In the entries that follow, find the line containing "hybrid DFT (HSE06) gives"; from there, copy every line exactly through the line containing "DFT (r2SCAN) gives".

───── INPUT FOR THIS TASK ─────

Calculated properties

DFT (PBEsol) predicts that a Bi dopant on a Cd site in cubic Zn₃CdS₄ [P4̄3m] (1 in 4) (remark: doubtful: the moment doesn't fit the electron count, so bands are partly filled on this k-mesh) has a calculated maximum bandgap in the neighbourhood of the Fermi energy of 1.523 eV and a calculated energy gap between occupied and unoccupied states of 0.000 eV. When Cd0.25Zn0.75S (alloy, P63mc) is measured, the band gap is 3.2 eV (film, optical absorption).
hybrid DFT (HSE06) gives a neutral Ag vacancy in YAgF4 [R-3m] (24-atom cell) a calculated maximum bandgap in the neighbourhood of the Fermi energy of 4.105 eV, a calculated energy gap between occupied and unoccupied states of 0.159 eV, a M_tot per cell of 1 Bohr magnetons and a maximum local spin moment of 0.241 Bohr magnetons.
PBE0@PBE predicts that a neutral Te-on-S antisite in tetragonal Na₂Cs₂TeS [P4mm] (24-atom cell) has a calculated maximum bandgap in the neighbourhood of the Fermi energy of 3.570 eV and a calculated energy gap between occupied and unoccupied states of 3.570 eV.
B3LYP gives orthorhombic PbSnO₃ (lead metastannate) [Cmcm] a calculated maximum bandgap in the neighbourhood of the Fermi energy of 3.622 eV and a calculated energy gap between occupied and unoccupied states of 3.622 eV. In experiments on PbSnO3 (Fd-3m), the band gap is 2.8 eV (powder, UV-vis diffuse reflectance).
PW91 gives hexagonal SiGe₃ [P6̄m2] a calculated maximum bandgap in the neighbourhood of the Fermi energy of 0.268 eV and a calculated energy gap between occupied and unoccupied states of 0.268 eV.
PBE0 predicts that K2TaNbO6 [P4/mmm] has a calculated maximum bandgap in the neighbourhood of the Fermi energy of 3.811 eV and a calculated energy gap between occupied and unoccupied states of 3.811 eV. As measured, KTa0.5Nb0.5O3 (alloy) has a band gap of 3.6 eV.
DFT (r2SCAN) gives a F dopant on an O site in β-cristobalite silica [I4̄2d] (1 in 16) a calculated maximum bandgap in the neighbourhood of the Fermi energy of 5.525 eV and a calculated energy gap between occupied and unoccupied states of 0.000 eV. Experimentally, undoped SiO2 (amorphous, fused silica) has a band gap of 9.0 eV (298 K).
HSE06@PBE gives elpasolite AlLiNa₂H₆ a calculated maximum bandgap in the neighbourhood of the Fermi energy of 3.801 eV and a calculated energy gap between occupied and unoccupied states of 3.801 eV.
DFT (PBE) predicts that Al substituting for Si in ZnSiO3 [R32] (12.5% Al) has a calculated maximum bandgap in the neighbourhood of the Fermi energy of 3.410 eV and a calculated energy gap between occupied and unoccupied states of 0.000 eV.
r²SCAN+rVV10 predicts that Cl substituting for S in Li5CuO2S [P4/mmm] (1 in 4) (remark: doubtful: the moment doesn't fit the electron count, so bands are partly filled on this k-mesh) has a calculated maximum bandgap in the neighbourhood of the Fermi energy of 1.875 eV and a calculated energy gap between occupied and unoccupied states of 0.000 eV.
rev-vdW-DF2 predicts that a neutral missing Se atom (site 2 of 4) in orthorhombic Mo₃WSe₈ [Pmm2] (24-atom cell) has a calculated maximum bandgap in the neighbourhood of the Fermi energy of 0.270 eV and a calculated energy gap between occupied and unoccupied states of 0.270 eV.
DFT (PBE) gives a H dopant on an O site in cuprite cuprous oxide (1 in 8) a calculated maximum bandgap in the neighbourhood of the Fermi energy of 0.728 eV and a calculated energy gap between occupied and unoccupied states of 0.000 eV. In the lab, undoped Cu2O (Pn-3m) shows a band gap of 2.0 eV (0 K).
PW91 gives ferroelectric orthorhombic hafnium oxide a calculated maximum bandgap in the neighbourhood of the Fermi energy of 4.273 eV and a calculated energy gap between occupied and unoccupied states of 4.273 eV. When HfO2 (phase not stated) is measured, the band gap is 5.68 eV (approximate value).
HSE06@PBE predicts that L-antimony(III) oxyfluoride has a calculated maximum bandgap in the neighbourhood of the Fermi energy of 4.223 eV and a calculated energy gap between occupied and unoccupied states of 4.223 eV.
PBE0 predicts that monoclinic KFeCl₄ (potassium tetrachloroferrate(III)) [P2₁/c] has a calculated maximum bandgap in the neighbourhood of the Fermi energy of 4.366 eV, a calculated energy gap between occupied and unoccupied states of 4.366 eV and a maximum local spin moment of 4.017 Bohr magnetons.
DFT (PBEsol) gives CdHgZn3S5 [R3m] a calculated maximum bandgap in the neighbourhood of the Fermi energy of 0.717 eV and a calculated energy gap between occupied and unoccupied states of 0.717 eV.
DFT (PBE) gives Cl substituting for O (site 2 of 5) in TaNbO5 [Pm] (10% Cl) a calculated maximum bandgap in the neighbourhood of the Fermi energy of 2.182 eV and a calculated energy gap between occupied and unoccupied states of 0.000 eV.
DFT (PBE) gives a neutral O interstitial in ZnO (zinc oxide) (36-atom cell) a calculated maximum bandgap in the neighbourhood of the Fermi energy of 0.560 eV and a calculated energy gap between occupied and unoccupied states of 0.560 eV. Experimentally, undoped ZnO (P63mc) has a band gap of 3.2 eV (bulk).
hybrid DFT (HSE06) predicts that a Br dopant on a Cl site in cubic CaCl₂ (calcium chloride) [Fm3̄m] (1 in 32) has a calculated maximum bandgap in the neighbourhood of the Fermi energy of 6.209 eV and a calculated energy gap between occupied and unoccupied states of 6.209 eV. As measured, undoped CaCl2 (Pnnm) has a band gap of 10.5 eV (single crystal, XPS and quantum yield).
hybrid DFT (HSE06) predicts that a C dopant on a N site (next to 4 Ga) in hexagonal Ga₂InN₃ [P6₃mc] (5.56% C) has a calculated maximum bandgap in the neighbourhood of the Fermi energy of 1.512 eV and a calculated energy gap between occupied and unoccupied states of 0.000 eV.
DFT (PBEsol) predicts that a neutral As-on-B antisite in rhombohedral GaBAs₂ [R3m] (28-atom cell) has a calculated maximum bandgap in the neighbourhood of the Fermi energy of 0.371 eV and a calculated energy gap between occupied and unoccupied states of 0.371 eV.
DFT (r2SCAN) predicts that a neutral missing P atom (site 3 of 3) in orthorhombic NaGe₃P₃ [Pmc2₁] (28-atom cell) (remark: doubtful: the cell, or its vacuum, may be too small for this result) has a calculated maximum bandgap in the neighbourhood of the Fermi energy of 0.851 eV and a calculated energy gap between occupied and unoccupied states of 0.310 eV. Measurements on undoped NaGe3P3 (Pmc21) find an optical gap of 2.06 eV (at an unstated temperature, by diffuse reflectance).
MS2 gives orthorhombic SnSi₃O₈ [Cmmm] a calculated maximum bandgap in the neighbourhood of the Fermi energy of 4.019 eV and a calculated energy gap between occupied and unoccupied states of 4.019 eV.
rVV10 predicts that a neutral missing Ge atom in orthorhombic SnGeSe₂ [Pmc2₁] (32-atom cell) has a calculated maximum bandgap in the neighbourhood of the Fermi energy of 0.549 eV and a calculated energy gap between occupied and unoccupied states of 0.000 eV.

─────

RESULT OF THIS TASK:
hybrid DFT (HSE06) gives a neutral Ag vacancy in YAgF4 [R-3m] (24-atom cell) a calculated maximum bandgap in the neighbourhood of the Fermi energy of 4.105 eV, a calculated energy gap between occupied and unoccupied states of 0.159 eV, a M_tot per cell of 1 Bohr magnetons and a maximum local spin moment of 0.241 Bohr magnetons.
PBE0@PBE predicts that a neutral Te-on-S antisite in tetragonal Na₂Cs₂TeS [P4mm] (24-atom cell) has a calculated maximum bandgap in the neighbourhood of the Fermi energy of 3.570 eV and a calculated energy gap between occupied and unoccupied states of 3.570 eV.
B3LYP gives orthorhombic PbSnO₃ (lead metastannate) [Cmcm] a calculated maximum bandgap in the neighbourhood of the Fermi energy of 3.622 eV and a calculated energy gap between occupied and unoccupied states of 3.622 eV. In experiments on PbSnO3 (Fd-3m), the band gap is 2.8 eV (powder, UV-vis diffuse reflectance).
PW91 gives hexagonal SiGe₃ [P6̄m2] a calculated maximum bandgap in the neighbourhood of the Fermi energy of 0.268 eV and a calculated energy gap between occupied and unoccupied states of 0.268 eV.
PBE0 predicts that K2TaNbO6 [P4/mmm] has a calculated maximum bandgap in the neighbourhood of the Fermi energy of 3.811 eV and a calculated energy gap between occupied and unoccupied states of 3.811 eV. As measured, KTa0.5Nb0.5O3 (alloy) has a band gap of 3.6 eV.
DFT (r2SCAN) gives a F dopant on an O site in β-cristobalite silica [I4̄2d] (1 in 16) a calculated maximum bandgap in the neighbourhood of the Fermi energy of 5.525 eV and a calculated energy gap between occupied and unoccupied states of 0.000 eV. Experimentally, undoped SiO2 (amorphous, fused silica) has a band gap of 9.0 eV (298 K).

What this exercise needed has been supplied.